▶ [TASK DIRECTIONS]:
Would you print the whole listing again, exactly?

== SUPPLIED MATERIAL ==

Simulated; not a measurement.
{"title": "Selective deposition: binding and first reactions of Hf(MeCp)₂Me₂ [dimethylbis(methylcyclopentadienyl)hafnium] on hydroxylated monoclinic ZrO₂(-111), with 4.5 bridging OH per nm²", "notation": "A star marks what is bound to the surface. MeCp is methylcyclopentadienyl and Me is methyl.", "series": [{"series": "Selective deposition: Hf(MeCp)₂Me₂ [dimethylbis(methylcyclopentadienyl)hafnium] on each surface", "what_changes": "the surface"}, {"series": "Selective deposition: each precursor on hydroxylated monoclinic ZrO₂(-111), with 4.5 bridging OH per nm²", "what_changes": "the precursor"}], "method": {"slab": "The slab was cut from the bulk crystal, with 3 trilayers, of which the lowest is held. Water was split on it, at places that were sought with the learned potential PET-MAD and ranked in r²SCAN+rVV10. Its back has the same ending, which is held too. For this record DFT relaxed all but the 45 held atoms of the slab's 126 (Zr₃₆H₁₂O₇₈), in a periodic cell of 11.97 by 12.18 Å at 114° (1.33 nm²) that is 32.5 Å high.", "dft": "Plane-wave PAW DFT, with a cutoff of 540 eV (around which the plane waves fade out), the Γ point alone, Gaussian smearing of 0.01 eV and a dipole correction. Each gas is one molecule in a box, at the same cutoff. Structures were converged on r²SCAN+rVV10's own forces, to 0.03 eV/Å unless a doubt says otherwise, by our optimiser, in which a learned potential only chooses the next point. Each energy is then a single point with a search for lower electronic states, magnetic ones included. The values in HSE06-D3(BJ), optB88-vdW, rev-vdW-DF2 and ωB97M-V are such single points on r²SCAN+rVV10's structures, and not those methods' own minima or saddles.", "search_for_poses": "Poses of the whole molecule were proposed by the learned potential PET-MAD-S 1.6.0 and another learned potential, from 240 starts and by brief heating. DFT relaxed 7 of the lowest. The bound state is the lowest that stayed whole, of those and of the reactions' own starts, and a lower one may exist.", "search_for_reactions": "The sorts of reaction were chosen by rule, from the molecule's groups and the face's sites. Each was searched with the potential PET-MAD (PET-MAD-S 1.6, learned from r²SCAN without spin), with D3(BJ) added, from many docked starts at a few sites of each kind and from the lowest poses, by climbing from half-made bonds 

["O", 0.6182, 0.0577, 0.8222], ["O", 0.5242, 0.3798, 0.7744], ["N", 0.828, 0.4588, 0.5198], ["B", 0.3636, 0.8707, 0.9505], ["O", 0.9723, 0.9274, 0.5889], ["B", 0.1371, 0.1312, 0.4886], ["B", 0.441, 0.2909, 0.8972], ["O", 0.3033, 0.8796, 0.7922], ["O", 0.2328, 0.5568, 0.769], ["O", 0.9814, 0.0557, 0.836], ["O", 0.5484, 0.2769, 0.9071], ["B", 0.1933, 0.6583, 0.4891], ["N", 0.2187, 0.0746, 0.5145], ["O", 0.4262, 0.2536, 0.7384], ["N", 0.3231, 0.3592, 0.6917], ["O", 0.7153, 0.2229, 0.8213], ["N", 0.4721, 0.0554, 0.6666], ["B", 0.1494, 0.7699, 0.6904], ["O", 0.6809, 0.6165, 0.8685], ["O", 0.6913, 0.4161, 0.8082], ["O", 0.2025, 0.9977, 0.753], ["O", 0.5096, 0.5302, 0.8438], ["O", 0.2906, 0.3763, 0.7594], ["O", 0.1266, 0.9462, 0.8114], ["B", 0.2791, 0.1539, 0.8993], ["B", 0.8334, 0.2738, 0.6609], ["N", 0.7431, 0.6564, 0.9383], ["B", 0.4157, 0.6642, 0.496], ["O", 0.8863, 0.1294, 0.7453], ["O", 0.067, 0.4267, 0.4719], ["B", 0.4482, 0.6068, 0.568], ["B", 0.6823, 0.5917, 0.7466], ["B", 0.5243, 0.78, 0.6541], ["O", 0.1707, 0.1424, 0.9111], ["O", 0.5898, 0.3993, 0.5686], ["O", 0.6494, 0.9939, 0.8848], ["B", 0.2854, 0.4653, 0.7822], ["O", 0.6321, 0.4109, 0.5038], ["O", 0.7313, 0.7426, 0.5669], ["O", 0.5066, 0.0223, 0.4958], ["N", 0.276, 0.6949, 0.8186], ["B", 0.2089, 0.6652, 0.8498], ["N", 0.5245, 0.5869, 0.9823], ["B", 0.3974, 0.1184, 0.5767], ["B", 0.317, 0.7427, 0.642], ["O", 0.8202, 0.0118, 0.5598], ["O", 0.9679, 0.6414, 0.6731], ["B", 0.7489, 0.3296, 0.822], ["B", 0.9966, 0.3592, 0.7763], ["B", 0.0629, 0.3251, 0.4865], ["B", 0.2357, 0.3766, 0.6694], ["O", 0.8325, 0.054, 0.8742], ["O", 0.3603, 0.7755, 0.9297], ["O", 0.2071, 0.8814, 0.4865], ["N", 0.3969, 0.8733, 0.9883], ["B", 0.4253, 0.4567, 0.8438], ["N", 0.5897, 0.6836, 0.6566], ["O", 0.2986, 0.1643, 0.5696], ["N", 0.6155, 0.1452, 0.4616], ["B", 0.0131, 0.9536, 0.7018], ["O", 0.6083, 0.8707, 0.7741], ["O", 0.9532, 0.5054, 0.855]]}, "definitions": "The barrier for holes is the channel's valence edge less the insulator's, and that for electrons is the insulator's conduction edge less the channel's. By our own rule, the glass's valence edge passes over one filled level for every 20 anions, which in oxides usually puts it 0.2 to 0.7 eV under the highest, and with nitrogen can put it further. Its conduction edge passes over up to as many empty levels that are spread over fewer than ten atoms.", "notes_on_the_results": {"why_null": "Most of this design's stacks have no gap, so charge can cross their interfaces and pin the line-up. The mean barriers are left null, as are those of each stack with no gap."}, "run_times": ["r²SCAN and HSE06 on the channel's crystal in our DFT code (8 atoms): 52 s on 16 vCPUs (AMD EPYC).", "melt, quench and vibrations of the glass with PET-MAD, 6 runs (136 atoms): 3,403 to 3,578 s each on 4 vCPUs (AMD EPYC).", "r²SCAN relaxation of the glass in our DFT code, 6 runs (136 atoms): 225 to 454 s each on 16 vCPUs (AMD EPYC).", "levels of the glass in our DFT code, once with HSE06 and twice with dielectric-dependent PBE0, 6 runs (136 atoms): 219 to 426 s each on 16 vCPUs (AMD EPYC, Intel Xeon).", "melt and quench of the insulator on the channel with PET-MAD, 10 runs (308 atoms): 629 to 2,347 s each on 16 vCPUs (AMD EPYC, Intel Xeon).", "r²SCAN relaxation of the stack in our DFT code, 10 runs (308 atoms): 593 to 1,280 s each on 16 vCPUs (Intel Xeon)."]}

===

▶ [EXERCISE ANSWER]:
Simulated; not a measurement.
{"title": "Selective deposition: binding and first reactions of Hf(MeCp)₂Me₂ [dimethylbis(methylcyclopentadienyl)hafnium] on hydroxylated monoclinic ZrO₂(-111), with 4.5 bridging OH per nm²", "notation": "A star marks what is bound to the surface. MeCp is methylcyclopentadienyl and Me is methyl.", "series": [{"series": "Selective deposition: Hf(MeCp)₂Me₂ [dimethylbis(methylcyclopentadienyl)hafnium] on each surface", "what_changes": "the surface"}, {"series": "Selective deposition: each precursor on hydroxylated monoclinic ZrO₂(-111), with 4.5 bridging OH per nm²", "what_changes": "the precursor"}], "method": {"slab": "The slab was cut from the bulk crystal, with 3 trilayers, of which the lowest is held. Water was split on it, at places that were sought with the learned potential PET-MAD and ranked in r²SCAN+rVV10. Its back has the same ending, which is held too. For this record DFT relaxed all but the 45 held atoms of the slab's 126 (Zr₃₆H₁₂O₇₈), in a periodic cell of 11.97 by 12.18 Å at 114° (1.33 nm²) that is 32.5 Å high.", "dft": "Plane-wave PAW DFT, with a cutoff of 540 eV (around which the plane waves fade out), the Γ point alone, Gaussian smearing of 0.01 eV and a dipole correction. Each gas is one molecule in a box, at the same cutoff. Structures were converged on r²SCAN+rVV10's own forces, to 0.03 eV/Å unless a doubt says otherwise, by our optimiser, in which a learned potential only chooses the next point. Each energy is then a single point with a search for lower electronic states, magnetic ones included. The values in HSE06-D3(BJ), optB88-vdW, rev-vdW-DF2 and ωB97M-V are such single points on r²SCAN+rVV10's structures, and not those methods' own minima or saddles.", "search_for_poses": "Poses of the whole molecule were proposed by the learned potential PET-MAD-S 1.6.0 and another learned potential, from 240 starts and by brief heating. DFT relaxed 7 of the lowest. The bound state is the lowest that stayed whole, of those and of the reactions' own starts, and a lower one may exist.", "search_for_reactions": "The sorts of reaction were chosen by rule, from the molecule's groups and the face's sites. Each was searched with the potential PET-MAD (PET-MAD-S 1.6, learned from r²SCAN without spin), with D3(BJ) added, from many docked starts at a few sites of each kind and from the lowest poses, by climbing from half-made bonds 

["O", 0.6182, 0.0577, 0.8222], ["O", 0.5242, 0.3798, 0.7744], ["N", 0.828, 0.4588, 0.5198], ["B", 0.3636, 0.8707, 0.9505], ["O", 0.9723, 0.9274, 0.5889], ["B", 0.1371, 0.1312, 0.4886], ["B", 0.441, 0.2909, 0.8972], ["O", 0.3033, 0.8796, 0.7922], ["O", 0.2328, 0.5568, 0.769], ["O", 0.9814, 0.0557, 0.836], ["O", 0.5484, 0.2769, 0.9071], ["B", 0.1933, 0.6583, 0.4891], ["N", 0.2187, 0.0746, 0.5145], ["O", 0.4262, 0.2536, 0.7384], ["N", 0.3231, 0.3592, 0.6917], ["O", 0.7153, 0.2229, 0.8213], ["N", 0.4721, 0.0554, 0.6666], ["B", 0.1494, 0.7699, 0.6904], ["O", 0.6809, 0.6165, 0.8685], ["O", 0.6913, 0.4161, 0.8082], ["O", 0.2025, 0.9977, 0.753], ["O", 0.5096, 0.5302, 0.8438], ["O", 0.2906, 0.3763, 0.7594], ["O", 0.1266, 0.9462, 0.8114], ["B", 0.2791, 0.1539, 0.8993], ["B", 0.8334, 0.2738, 0.6609], ["N", 0.7431, 0.6564, 0.9383], ["B", 0.4157, 0.6642, 0.496], ["O", 0.8863, 0.1294, 0.7453], ["O", 0.067, 0.4267, 0.4719], ["B", 0.4482, 0.6068, 0.568], ["B", 0.6823, 0.5917, 0.7466], ["B", 0.5243, 0.78, 0.6541], ["O", 0.1707, 0.1424, 0.9111], ["O", 0.5898, 0.3993, 0.5686], ["O", 0.6494, 0.9939, 0.8848], ["B", 0.2854, 0.4653, 0.7822], ["O", 0.6321, 0.4109, 0.5038], ["O", 0.7313, 0.7426, 0.5669], ["O", 0.5066, 0.0223, 0.4958], ["N", 0.276, 0.6949, 0.8186], ["B", 0.2089, 0.6652, 0.8498], ["N", 0.5245, 0.5869, 0.9823], ["B", 0.3974, 0.1184, 0.5767], ["B", 0.317, 0.7427, 0.642], ["O", 0.8202, 0.0118, 0.5598], ["O", 0.9679, 0.6414, 0.6731], ["B", 0.7489, 0.3296, 0.822], ["B", 0.9966, 0.3592, 0.7763], ["B", 0.0629, 0.3251, 0.4865], ["B", 0.2357, 0.3766, 0.6694], ["O", 0.8325, 0.054, 0.8742], ["O", 0.3603, 0.7755, 0.9297], ["O", 0.2071, 0.8814, 0.4865], ["N", 0.3969, 0.8733, 0.9883], ["B", 0.4253, 0.4567, 0.8438], ["N", 0.5897, 0.6836, 0.6566], ["O", 0.2986, 0.1643, 0.5696], ["N", 0.6155, 0.1452, 0.4616], ["B", 0.0131, 0.9536, 0.7018], ["O", 0.6083, 0.8707, 0.7741], ["O", 0.9532, 0.5054, 0.855]]}, "definitions": "The barrier for holes is the channel's valence edge less the insulator's, and that for electrons is the insulator's conduction edge less the channel's. By our own rule, the glass's valence edge passes over one filled level for every 20 anions, which in oxides usually puts it 0.2 to 0.7 eV under the highest, and with nitrogen can put it further. Its conduction edge passes over up to as many empty levels that are spread over fewer than ten atoms.", "notes_on_the_results": {"why_null": "Most of this design's stacks have no gap, so charge can cross their interfaces and pin the line-up. The mean barriers are left null, as are those of each stack with no gap."}, "run_times": ["r²SCAN and HSE06 on the channel's crystal in our DFT code (8 atoms): 52 s on 16 vCPUs (AMD EPYC).", "melt, quench and vibrations of the glass with PET-MAD, 6 runs (136 atoms): 3,403 to 3,578 s each on 4 vCPUs (AMD EPYC).", "r²SCAN relaxation of the glass in our DFT code, 6 runs (136 atoms): 225 to 454 s each on 16 vCPUs (AMD EPYC).", "levels of the glass in our DFT code, once with HSE06 and twice with dielectric-dependent PBE0, 6 runs (136 atoms): 219 to 426 s each on 16 vCPUs (AMD EPYC, Intel Xeon).", "melt and quench of the insulator on the channel with PET-MAD, 10 runs (308 atoms): 629 to 2,347 s each on 16 vCPUs (AMD EPYC, Intel Xeon).", "r²SCAN relaxation of the stack in our DFT code, 10 runs (308 atoms): 593 to 1,280 s each on 16 vCPUs (Intel Xeon)."]}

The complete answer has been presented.